Your assignment
Find the line that contains "- InGa2BAs2P2 [No.", then repeat it and each line after it to the end of the records, exactly.
::::::::
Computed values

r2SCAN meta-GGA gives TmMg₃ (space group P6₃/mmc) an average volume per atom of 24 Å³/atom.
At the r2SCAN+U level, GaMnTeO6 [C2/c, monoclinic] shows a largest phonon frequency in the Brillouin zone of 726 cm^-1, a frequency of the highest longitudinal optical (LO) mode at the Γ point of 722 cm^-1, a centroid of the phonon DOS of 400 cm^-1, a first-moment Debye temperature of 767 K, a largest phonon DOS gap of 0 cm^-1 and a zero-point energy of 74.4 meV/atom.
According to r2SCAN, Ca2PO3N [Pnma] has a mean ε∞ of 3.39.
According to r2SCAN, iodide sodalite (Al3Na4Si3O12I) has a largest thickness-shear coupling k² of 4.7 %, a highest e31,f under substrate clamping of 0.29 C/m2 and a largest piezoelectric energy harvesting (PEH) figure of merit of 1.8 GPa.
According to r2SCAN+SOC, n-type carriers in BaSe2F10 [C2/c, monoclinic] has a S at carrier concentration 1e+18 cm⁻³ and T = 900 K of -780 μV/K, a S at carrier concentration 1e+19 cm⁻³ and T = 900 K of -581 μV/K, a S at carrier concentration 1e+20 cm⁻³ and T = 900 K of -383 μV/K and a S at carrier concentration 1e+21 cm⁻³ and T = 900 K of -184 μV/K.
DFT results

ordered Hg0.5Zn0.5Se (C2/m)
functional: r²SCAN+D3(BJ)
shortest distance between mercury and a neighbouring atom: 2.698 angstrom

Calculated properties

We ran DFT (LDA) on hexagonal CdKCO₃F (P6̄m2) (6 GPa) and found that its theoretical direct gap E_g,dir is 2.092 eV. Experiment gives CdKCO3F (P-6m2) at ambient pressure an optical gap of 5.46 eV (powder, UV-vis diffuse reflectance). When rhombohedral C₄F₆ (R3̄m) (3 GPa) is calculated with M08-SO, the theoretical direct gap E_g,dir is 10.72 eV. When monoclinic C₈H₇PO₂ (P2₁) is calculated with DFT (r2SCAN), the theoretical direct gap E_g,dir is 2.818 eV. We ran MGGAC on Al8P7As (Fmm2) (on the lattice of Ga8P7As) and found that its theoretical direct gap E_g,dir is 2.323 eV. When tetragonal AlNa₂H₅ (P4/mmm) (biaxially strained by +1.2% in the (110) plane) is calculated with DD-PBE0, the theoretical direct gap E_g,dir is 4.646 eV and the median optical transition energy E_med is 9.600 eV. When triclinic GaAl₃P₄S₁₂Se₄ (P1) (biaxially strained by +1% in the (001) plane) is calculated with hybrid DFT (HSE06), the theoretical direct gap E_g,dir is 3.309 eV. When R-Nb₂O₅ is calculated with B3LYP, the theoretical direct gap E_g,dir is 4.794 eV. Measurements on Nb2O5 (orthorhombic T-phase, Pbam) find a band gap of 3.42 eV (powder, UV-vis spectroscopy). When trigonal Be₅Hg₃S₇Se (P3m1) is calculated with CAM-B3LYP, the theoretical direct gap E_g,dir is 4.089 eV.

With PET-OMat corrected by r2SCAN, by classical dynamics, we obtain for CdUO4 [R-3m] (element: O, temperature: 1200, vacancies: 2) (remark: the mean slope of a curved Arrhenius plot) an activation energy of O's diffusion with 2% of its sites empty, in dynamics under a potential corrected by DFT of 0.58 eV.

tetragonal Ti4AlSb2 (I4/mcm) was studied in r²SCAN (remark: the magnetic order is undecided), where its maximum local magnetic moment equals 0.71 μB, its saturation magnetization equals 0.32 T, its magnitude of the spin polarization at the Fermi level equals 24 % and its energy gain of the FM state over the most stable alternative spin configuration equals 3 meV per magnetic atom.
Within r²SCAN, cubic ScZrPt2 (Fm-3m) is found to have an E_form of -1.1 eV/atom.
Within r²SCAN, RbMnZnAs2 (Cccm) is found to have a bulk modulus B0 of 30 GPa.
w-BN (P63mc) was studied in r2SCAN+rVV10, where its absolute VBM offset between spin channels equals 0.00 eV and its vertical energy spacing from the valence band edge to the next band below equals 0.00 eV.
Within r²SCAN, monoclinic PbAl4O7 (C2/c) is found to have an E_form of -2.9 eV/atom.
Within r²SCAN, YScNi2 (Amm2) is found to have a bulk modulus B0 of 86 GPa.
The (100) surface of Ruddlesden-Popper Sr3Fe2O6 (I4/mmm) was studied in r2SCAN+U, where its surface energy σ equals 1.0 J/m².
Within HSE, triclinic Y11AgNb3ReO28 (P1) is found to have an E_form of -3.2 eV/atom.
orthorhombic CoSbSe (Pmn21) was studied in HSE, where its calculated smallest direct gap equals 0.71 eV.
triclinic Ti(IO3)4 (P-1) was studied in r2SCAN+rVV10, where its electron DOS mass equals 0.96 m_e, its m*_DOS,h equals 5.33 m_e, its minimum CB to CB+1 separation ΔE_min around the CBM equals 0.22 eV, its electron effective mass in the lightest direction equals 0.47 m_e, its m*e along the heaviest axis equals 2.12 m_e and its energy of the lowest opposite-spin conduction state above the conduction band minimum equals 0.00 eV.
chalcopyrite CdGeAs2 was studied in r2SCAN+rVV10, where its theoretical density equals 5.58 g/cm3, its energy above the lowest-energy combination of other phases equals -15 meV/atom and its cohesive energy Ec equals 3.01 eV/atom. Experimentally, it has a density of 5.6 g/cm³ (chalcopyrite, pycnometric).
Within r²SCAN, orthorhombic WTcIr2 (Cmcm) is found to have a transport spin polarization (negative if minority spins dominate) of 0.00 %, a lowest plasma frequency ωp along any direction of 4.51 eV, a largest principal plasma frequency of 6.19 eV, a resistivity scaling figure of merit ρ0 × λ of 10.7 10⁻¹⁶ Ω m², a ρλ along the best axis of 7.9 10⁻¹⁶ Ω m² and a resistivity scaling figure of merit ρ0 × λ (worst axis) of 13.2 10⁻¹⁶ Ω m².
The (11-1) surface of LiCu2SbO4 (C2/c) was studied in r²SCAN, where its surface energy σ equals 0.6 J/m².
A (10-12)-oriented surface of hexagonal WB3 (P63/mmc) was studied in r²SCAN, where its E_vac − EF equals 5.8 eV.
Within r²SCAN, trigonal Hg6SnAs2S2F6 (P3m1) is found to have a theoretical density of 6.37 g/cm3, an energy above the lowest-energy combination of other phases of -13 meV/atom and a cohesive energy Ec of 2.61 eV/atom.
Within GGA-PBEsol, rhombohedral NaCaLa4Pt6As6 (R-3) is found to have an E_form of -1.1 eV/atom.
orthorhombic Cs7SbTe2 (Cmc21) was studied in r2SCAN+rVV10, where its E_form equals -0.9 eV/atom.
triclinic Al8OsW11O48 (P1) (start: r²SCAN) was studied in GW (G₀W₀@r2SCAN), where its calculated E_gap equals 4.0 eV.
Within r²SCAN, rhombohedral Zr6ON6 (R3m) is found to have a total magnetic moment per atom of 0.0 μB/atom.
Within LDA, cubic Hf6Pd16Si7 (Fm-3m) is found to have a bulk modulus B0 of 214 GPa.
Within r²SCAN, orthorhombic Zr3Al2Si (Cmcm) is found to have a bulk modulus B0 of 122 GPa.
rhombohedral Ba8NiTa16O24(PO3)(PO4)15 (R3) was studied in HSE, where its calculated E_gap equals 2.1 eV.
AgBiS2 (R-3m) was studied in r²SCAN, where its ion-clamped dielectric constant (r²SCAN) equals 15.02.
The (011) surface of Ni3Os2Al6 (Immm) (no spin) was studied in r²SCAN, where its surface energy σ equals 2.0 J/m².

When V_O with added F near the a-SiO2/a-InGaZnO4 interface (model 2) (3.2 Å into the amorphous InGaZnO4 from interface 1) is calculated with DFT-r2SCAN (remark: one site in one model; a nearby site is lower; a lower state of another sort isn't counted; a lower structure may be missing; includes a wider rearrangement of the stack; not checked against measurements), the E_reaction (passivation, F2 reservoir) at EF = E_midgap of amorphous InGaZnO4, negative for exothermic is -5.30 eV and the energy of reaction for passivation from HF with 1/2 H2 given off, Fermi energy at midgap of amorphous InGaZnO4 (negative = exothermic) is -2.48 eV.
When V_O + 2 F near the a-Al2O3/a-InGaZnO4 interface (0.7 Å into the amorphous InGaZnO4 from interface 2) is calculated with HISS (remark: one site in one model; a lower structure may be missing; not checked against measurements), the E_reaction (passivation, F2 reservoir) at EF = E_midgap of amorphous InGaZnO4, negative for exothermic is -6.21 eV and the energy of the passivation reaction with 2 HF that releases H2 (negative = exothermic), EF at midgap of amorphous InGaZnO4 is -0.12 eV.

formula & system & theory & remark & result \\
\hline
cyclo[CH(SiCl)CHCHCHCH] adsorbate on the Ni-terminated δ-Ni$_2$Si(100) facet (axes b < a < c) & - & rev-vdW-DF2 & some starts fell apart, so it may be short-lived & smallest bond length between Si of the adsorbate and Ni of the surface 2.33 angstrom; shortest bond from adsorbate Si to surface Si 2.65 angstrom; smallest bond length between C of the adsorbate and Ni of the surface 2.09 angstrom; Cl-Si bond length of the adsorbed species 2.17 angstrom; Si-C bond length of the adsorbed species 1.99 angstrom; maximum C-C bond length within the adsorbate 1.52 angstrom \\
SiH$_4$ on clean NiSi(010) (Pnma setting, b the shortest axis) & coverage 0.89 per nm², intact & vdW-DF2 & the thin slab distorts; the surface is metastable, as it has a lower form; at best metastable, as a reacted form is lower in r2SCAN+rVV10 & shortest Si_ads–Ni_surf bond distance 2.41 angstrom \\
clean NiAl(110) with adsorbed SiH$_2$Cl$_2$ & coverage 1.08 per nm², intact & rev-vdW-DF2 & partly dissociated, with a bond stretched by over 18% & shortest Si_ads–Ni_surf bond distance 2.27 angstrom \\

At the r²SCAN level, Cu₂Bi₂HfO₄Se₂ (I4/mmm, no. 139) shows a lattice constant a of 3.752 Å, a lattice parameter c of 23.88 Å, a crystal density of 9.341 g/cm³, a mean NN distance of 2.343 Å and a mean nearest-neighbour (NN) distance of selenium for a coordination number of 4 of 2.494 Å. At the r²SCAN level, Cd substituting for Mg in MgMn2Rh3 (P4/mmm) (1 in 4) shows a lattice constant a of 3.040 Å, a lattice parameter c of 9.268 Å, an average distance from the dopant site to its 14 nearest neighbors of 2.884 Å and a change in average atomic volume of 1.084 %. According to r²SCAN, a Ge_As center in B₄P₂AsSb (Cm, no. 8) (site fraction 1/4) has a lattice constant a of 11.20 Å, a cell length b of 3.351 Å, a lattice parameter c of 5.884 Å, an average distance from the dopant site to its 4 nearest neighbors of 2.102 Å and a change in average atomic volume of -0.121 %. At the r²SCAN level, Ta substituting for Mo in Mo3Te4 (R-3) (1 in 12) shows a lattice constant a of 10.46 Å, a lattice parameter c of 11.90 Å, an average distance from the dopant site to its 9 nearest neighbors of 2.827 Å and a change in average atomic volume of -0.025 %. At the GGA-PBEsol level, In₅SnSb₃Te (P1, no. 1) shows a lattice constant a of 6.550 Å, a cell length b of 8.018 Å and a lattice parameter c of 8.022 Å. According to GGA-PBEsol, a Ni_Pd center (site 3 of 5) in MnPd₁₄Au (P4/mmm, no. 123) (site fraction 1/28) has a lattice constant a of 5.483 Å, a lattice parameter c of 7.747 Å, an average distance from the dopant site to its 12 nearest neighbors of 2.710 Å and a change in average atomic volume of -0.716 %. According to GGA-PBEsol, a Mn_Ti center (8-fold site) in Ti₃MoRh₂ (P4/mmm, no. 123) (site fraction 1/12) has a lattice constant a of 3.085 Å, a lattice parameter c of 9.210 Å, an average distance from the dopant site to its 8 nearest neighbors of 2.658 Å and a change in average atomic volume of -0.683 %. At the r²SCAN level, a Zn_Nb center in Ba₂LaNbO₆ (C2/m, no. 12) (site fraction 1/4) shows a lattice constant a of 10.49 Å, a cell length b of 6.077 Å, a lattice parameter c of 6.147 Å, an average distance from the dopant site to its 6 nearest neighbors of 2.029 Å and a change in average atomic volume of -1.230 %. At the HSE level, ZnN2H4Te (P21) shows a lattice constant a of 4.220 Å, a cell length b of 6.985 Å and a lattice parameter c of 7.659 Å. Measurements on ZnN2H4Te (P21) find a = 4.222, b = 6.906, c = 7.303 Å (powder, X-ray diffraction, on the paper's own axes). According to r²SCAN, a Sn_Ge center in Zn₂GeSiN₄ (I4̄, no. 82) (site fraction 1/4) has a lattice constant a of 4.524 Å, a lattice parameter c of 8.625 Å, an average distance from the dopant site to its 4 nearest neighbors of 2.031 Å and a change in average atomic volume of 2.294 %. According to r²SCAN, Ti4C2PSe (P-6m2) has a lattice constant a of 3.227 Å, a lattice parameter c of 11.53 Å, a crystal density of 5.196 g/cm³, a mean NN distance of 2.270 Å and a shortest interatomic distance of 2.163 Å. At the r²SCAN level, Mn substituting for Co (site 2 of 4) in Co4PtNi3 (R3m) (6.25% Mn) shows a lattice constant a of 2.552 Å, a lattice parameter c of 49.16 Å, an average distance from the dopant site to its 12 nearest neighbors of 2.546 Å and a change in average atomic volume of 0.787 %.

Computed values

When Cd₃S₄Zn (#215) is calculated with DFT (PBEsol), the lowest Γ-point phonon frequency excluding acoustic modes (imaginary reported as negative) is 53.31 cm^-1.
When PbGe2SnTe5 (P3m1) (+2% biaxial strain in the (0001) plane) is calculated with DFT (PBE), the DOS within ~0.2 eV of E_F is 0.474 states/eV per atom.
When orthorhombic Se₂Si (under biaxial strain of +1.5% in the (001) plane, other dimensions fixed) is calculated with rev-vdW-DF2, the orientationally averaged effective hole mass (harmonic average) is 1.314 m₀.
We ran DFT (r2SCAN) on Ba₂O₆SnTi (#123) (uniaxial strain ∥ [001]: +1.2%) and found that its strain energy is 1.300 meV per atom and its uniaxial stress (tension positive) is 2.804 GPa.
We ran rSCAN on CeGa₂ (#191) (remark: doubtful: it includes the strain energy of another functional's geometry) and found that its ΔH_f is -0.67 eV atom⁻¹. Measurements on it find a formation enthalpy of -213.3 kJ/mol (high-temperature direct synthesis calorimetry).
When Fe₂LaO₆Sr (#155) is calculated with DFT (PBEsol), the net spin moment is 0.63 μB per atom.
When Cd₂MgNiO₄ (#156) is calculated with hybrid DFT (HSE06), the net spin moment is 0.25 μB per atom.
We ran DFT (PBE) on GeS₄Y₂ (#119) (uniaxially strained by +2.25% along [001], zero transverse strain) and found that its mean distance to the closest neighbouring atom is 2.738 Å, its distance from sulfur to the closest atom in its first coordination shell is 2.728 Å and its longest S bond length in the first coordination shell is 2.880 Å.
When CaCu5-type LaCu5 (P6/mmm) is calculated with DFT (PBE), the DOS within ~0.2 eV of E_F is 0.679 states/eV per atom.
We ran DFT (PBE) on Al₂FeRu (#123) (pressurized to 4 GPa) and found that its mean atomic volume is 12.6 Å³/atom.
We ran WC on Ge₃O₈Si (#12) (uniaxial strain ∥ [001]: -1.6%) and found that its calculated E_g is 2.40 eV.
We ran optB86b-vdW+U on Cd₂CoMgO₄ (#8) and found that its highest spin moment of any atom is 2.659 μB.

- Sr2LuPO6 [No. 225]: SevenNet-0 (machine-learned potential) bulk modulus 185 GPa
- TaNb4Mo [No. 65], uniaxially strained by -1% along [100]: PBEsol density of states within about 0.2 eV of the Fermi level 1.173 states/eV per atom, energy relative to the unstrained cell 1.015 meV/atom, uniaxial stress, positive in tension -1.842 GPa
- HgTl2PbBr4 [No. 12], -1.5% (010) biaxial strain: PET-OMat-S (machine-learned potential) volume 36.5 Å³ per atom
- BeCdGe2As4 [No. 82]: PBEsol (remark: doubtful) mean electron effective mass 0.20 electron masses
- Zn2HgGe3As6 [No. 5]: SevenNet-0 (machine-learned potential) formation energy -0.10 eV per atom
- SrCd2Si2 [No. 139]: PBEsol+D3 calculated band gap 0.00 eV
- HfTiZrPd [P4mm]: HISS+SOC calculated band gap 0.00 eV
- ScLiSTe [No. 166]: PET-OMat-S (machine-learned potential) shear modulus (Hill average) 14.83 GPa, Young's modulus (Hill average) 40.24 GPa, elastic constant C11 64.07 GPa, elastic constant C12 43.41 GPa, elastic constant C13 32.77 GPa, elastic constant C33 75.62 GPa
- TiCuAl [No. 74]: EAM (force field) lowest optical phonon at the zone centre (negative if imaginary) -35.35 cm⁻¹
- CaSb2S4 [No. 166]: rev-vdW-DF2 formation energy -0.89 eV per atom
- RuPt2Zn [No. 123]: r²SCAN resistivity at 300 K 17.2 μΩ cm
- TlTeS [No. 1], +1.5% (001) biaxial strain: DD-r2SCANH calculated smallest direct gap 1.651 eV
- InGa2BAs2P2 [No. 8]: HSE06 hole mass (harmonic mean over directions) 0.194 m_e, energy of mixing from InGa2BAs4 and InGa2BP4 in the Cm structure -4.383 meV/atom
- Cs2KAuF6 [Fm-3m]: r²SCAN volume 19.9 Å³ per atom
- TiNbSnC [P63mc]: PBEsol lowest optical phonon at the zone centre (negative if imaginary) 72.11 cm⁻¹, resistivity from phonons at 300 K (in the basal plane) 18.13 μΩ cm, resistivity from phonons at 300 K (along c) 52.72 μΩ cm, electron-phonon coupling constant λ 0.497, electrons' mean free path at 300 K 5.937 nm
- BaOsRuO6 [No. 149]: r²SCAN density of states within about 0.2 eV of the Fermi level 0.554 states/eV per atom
::::::::
Result of the task
- InGa2BAs2P2 [No. 8]: HSE06 hole mass (harmonic mean over directions) 0.194 m_e, energy of mixing from InGa2BAs4 and InGa2BP4 in the Cm structure -4.383 meV/atom
- Cs2KAuF6 [Fm-3m]: r²SCAN volume 19.9 Å³ per atom
- TiNbSnC [P63mc]: PBEsol lowest optical phonon at the zone centre (negative if imaginary) 72.11 cm⁻¹, resistivity from phonons at 300 K (in the basal plane) 18.13 μΩ cm, resistivity from phonons at 300 K (along c) 52.72 μΩ cm, electron-phonon coupling constant λ 0.497, electrons' mean free path at 300 K 5.937 nm
- BaOsRuO6 [No. 149]: r²SCAN density of states within about 0.2 eV of the Fermi level 0.554 states/eV per atom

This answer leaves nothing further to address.